As we walked down the road to Chinigiripalli,we saw farms to both sides of the road where beans, tomatoes, coriander, roses were being grown. We stopped to see the cultivation. Talks were about what techniques farmers were using to grow them, how modernised farming has become, struggles of not having enough rain and hence no water, how nice to see freshly grown vegetables, will we get something to pluck? I want to do something in the farm etc.
As we treaded, little ahead we stopped to look at the Desi cows, marigold farms and got an opportunity to get inside one of he guest house’s with farm. We left our slippers and bags and walked on to see more farms bare foot. Children, young ,old all of them enjoying the touch of the wet soil under their feet. On our way, farms of corn, tomatoes, tilled lands, just sowed lands, cauliflowers, turnips. What a variety ! To much of everyone’s surprise, cauliflower plants stood out with it’s large floral shaped leaves( Though no cauliflowers). With many of them complaining about pain in their feet, zest of moving on was not dampened. Greenhouse was the next stop. Filled with capsicum plantations ( yellow and red varieties ) some of the children were excited to go in.

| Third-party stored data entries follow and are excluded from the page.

First-principles data

Ca9Ni (space group P-3m1) | PBE | volume 38.6 Å³ per atom
UPtSi (space group Pnma), no spin | r2SCAN | volume 18.3 Å³ per atom
La2NiPtO6 (space group R-3) | r2SCAN+U | volume 12.4 Å³ per atom
LiCuGe3Te4 (space group R3m) | HSE06 | calculated band gap 0.99 eV
In3SbAs2 (space group Imm2) | r2SCAN | volume 30.6 Å³ per atom
MgMnCrO4 (space group C2/c), element: Mg | r2SCAN+U | calculated band gap with all the Mg removed 0.00 eV
Na2Au2Si (space group Fdd2) | r2SCAN | net magnetic moment 0.00 μB per atom
Li2CaCrO4 (space group I-42m) | r2SCAN+U | formation energy -2.47 eV per atom
Na2AgF6 (space group P2_1/c) | r2SCAN+rVV10 | energy to give off F2 0.16 eV per molecule | mass that the first step gives off as F2 7.1 %
Y8P3I8 (space group P-3m1) | r2SCAN+rVV10 | calculated band gap 0.00 eV
TiFe3Co4 (space group P4/mmm) | r2SCAN | formation energy -0.24 eV per atom
Cs3BiSe3 (space group P2_13) | r2SCAN+rVV10 | formation energy -1.15 eV per atom
Rb2PdI5 (space group C2/m) | HSE06 | calculated least direct gap 0.89 eV
CsReCl4 (space group P4/mmm) | r2SCAN+rVV10 | volume 38.3 Å³ per atom
CsFeTi2Te2 (space group P4/mmm) | r2SCAN | formation energy -0.35 eV per atom
Be2(SO4)F2 (space group C2) | PBE | volume 11.3 Å³ per atom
Calculated properties

amorphous InGaZnO₄, O atom (bonded to 2 In and 1 Zn; to 3 In and 1 Zn without the defect; 2.69 Å from the defect) at interstitial H (charge +1; as a hydroxyl; nearest metals Ga at 2.4 Å, In at 2.6 Å, Ga at 2.8 Å, Ga at 2.9 Å and Zn at 3.0 Å) by LAK on r2SCAN geometries (remark: such values missed their lab check; a learned potential made the glass; includes a lasting rearrangement of the glass) -> ¹⁷O NMR quadrupolar coupling parameter C_Q 2.67 MHz
an extra N atom in amorphous Ti42Si8N50, in one cell, at the most stable site, with nearby atoms Ti 2.00, Ti 2.02, Ti 2.05, Ti 2.12 Å away, without zero-point energy by DFT (r2SCAN) (remark: not checked against measurements; the glass itself settled at a site, which makes this unsure; a most stable site has a host atom moved to another place, and a lower one may have been missed; a learned potential made the glass) -> absorption energy per atom at the most stable site relative to N₂ gas -2.30 eV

bare C54-TiSi2(001), full inhibitor layer of pyridine (bound by pyridine → C5H4N* + H*), 1.57 nm² cell, 3.8 molecules per nm² by r2SCAN+rVV10 (remark: the slab has a lower form) -> mean length of the C-Si bonds to the surface 1.90 Å, mean length of the N-Ti bonds to the surface 2.18 Å, mean Bader charge of a molecule's largest adsorbed fragment -0.96 e, change in the cell's dipole moment from the uninhibited surface (positive if its positive end points outward) 1.19 e Å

With r2SCAN+rVV10, we obtain for Ga3Ba12O4 (Im-3) a real relative permittivity (n² − k²) at 633 nm of 0.31 and an imaginary permittivity ε″ at 633 nm of 8.8.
Simulation summary

| Compound | Space group | Case | Theory | Remark | Result |
|---|---|---|---|---|---|
| Ta$_{4}$TiW$_{5}$ | No. 123 | - | PET-OMAD-S (machine-learned potential) | - | heat of formation -0.04 eV/atom |
| In$_{3}$SbTe$_{2}$ | No. 71 | under 0.5 GPa pressure | DFT (r2SCAN) | - | lowest optical-branch frequency at the BZ center (negative for an imaginary mode) 49.51 cm⁻¹ |
| Y3PdMg2 | P4/mmm | - | DFT (r2SCAN) | without LO-TO splitting | highest phonon wavenumber at q = 0 (without LO–TO splitting) 233 cm⁻¹ |
| ordered Si$_{0.125}$Ge$_{0.875}$ | No. 115 | ε_[110] = -2%, uniaxial | DFT (PBEsol) | - | E$_{strain}$ 2.706 meV atom⁻¹; uniaxial stress σ (positive in tension) -1.887 GPa |
| PdCaF$_{6}$ | No. 148 | - | DD-RSH-CAM | - | calculated band gap 8.46 eV |
| Sr$_{5}$MgO$_{6}$ | No. 12 | +3% biaxial strain parallel to (100) | HSE06+BSE | - | index of refraction at 589 nm (excitons included) 2.022 |
| HfV2In4 | I4/mmm | - | PBEsol+DMFT | - | maximum long-time d-shell magnetic moment in the paramagnetic phase 0.634 Bohr magnetons; max. d-shell μ$_{inst}$ 2.125 Bohr magnetons; quasiparticle mass enhancement 1.538 |
| PdIr$_{7}$Si$_{4}$ | No. 121 | - | DFT (PBEsol) | without LO-TO splitting | highest phonon wavenumber at q = 0 (without LO–TO splitting) 403 cm⁻¹ |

Ti4P5 in I4/m | HSE06 hybrid DFT | ΔH$_{f}$: -1.02 eV per atom
La$_{4}$O$_{4}$TeS in Cmmm, orthorhombic, +1.6% biaxial strain parallel to (100), zero out-of-plane strain | DFT (PBEsol) | lowest zone-centre optic mode frequency (negative when imaginary): 25.11 cm^-1 | mean high-frequency relative permittivity: 6.341 | static refractive index n(0) averaged over directions: 2.518
Ga$_{3}$AlP$_{2}$N$_{2}$ in Cmm2, orthorhombic | AK13 (remark: doubtful) | m$_{h}$* (harmonic average over directions): 0.374 m₀
Sr$_{2}$PbSnO$_{6}$ in P2$_{1}$/c, monoclinic | rev-vdW-DF2 | electron band mass: 0.53 m₀
Si$_{2}$SnGe in Cc, monoclinic, uniaxial strain ∥ [001]: +1% | DFT (PBEsol) | strain energy: 0.875 meV per atom | uniaxial stress (+ tensile, − compressive): 1.180 GPa
Sc$_{3}$Se$_{2}$S in Immm, orthorhombic, uniaxial strain ∥ [001]: +1% | DFT (PBEsol) | volume: 18.9 A^3/atom
ZrTi$_{2}$S$_{2}$Se$_{4}$ in C2/m, monoclinic | HSE06 hybrid DFT | calculated smallest valence-to-conduction band gap at the same k-point: 0.752 eV
monoclinic ZrO2 in P21/c | DFT (PBEsol) | lowest zone-centre optic mode frequency (negative when imaginary): 106.2 cm^-1 | direction-averaged lattice contribution to the thermal conductivity at 300 K: 10.60 W/m-K | mean κ$_{lat}$ of the monoisotopic crystal at T = 300 K: 10.71 W/m-K [experiment: thermal conductivity 7.1 W/(m K) (monoclinic, ceramic, 298 K)]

| Compound | Space group | Functional | E_form [eV/atom] |
|---|---|---|---|
| Rh-Hg compound RhHg4 | Im-3m, no. 229 | GGA-PBEsol | -0.05 |
| Sc-Zr compound Sc3Zr | P63/mmc, no. 194 | GGA-PBEsol | 0.01 |
| rubidium aluminum fluoride (RbAlF4) | P4/mmm, no. 123 | r²SCAN+rVV10 | -3.69 |
| P2Si3 | P3m1, no. 156 | r2SCAN meta-GGA | -0.10 |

First-principles data

* Si(111), with one H on each top Si atom, then modified (H replaced by Br: 5.2 per nm²), recoil ejection of SiBr from the surface, kick along the outward normal to the group SiBr as a whole, which has 3 Si-Si bonds to the surface and whose Si lies 2.23 Å below the highest atom, 1.15 nm² cell at 0 K, one trajectory after a recoil of 16.42 eV: r2SCAN molecular dynamics force pulling the SiBr back (at 82.49 fs) 1.61 eV/Å, force pulling the SiBr back (at 95.69 fs) 1.02 eV/Å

The warmth inside, the capsicums the mud were all fine. Some started responding the moment they saw bags of fertilizers. The air inside had the smell of insecticide. And some were wondering !! Some were contented to see the capsicums. Some were happy to see the plants as they were also growing it in their backyard. We were in the last leg of our journey, and there we see a huge tall tree. Few minutes later, we get to see almost everyone on the tree. Who cares whether I have an aching leg? Who cares if I am going to be looked at? Who cares whether I am going to fall? Climbing is the only goal! After few scratches, peels of laughter, screeching, talking, we move forward to the farm to see harvesting of spring onions and tomatoes.
Got to see the joy on the faces of children, when they actually got to pluck the fruits and the shoots of spring onions. Some of them filled their pockets with tomatoes. Some of them filled in tomatoes in their bags. And some filled it in sack and carried back to campus. Looking at children’s enthusiasm, the farmer gave us few spring onion shoots free. We all walked down to our road back to campus with our slippers on, bag packs on our back and each one with a satisfaction of doing / seeing/ observing FARMS.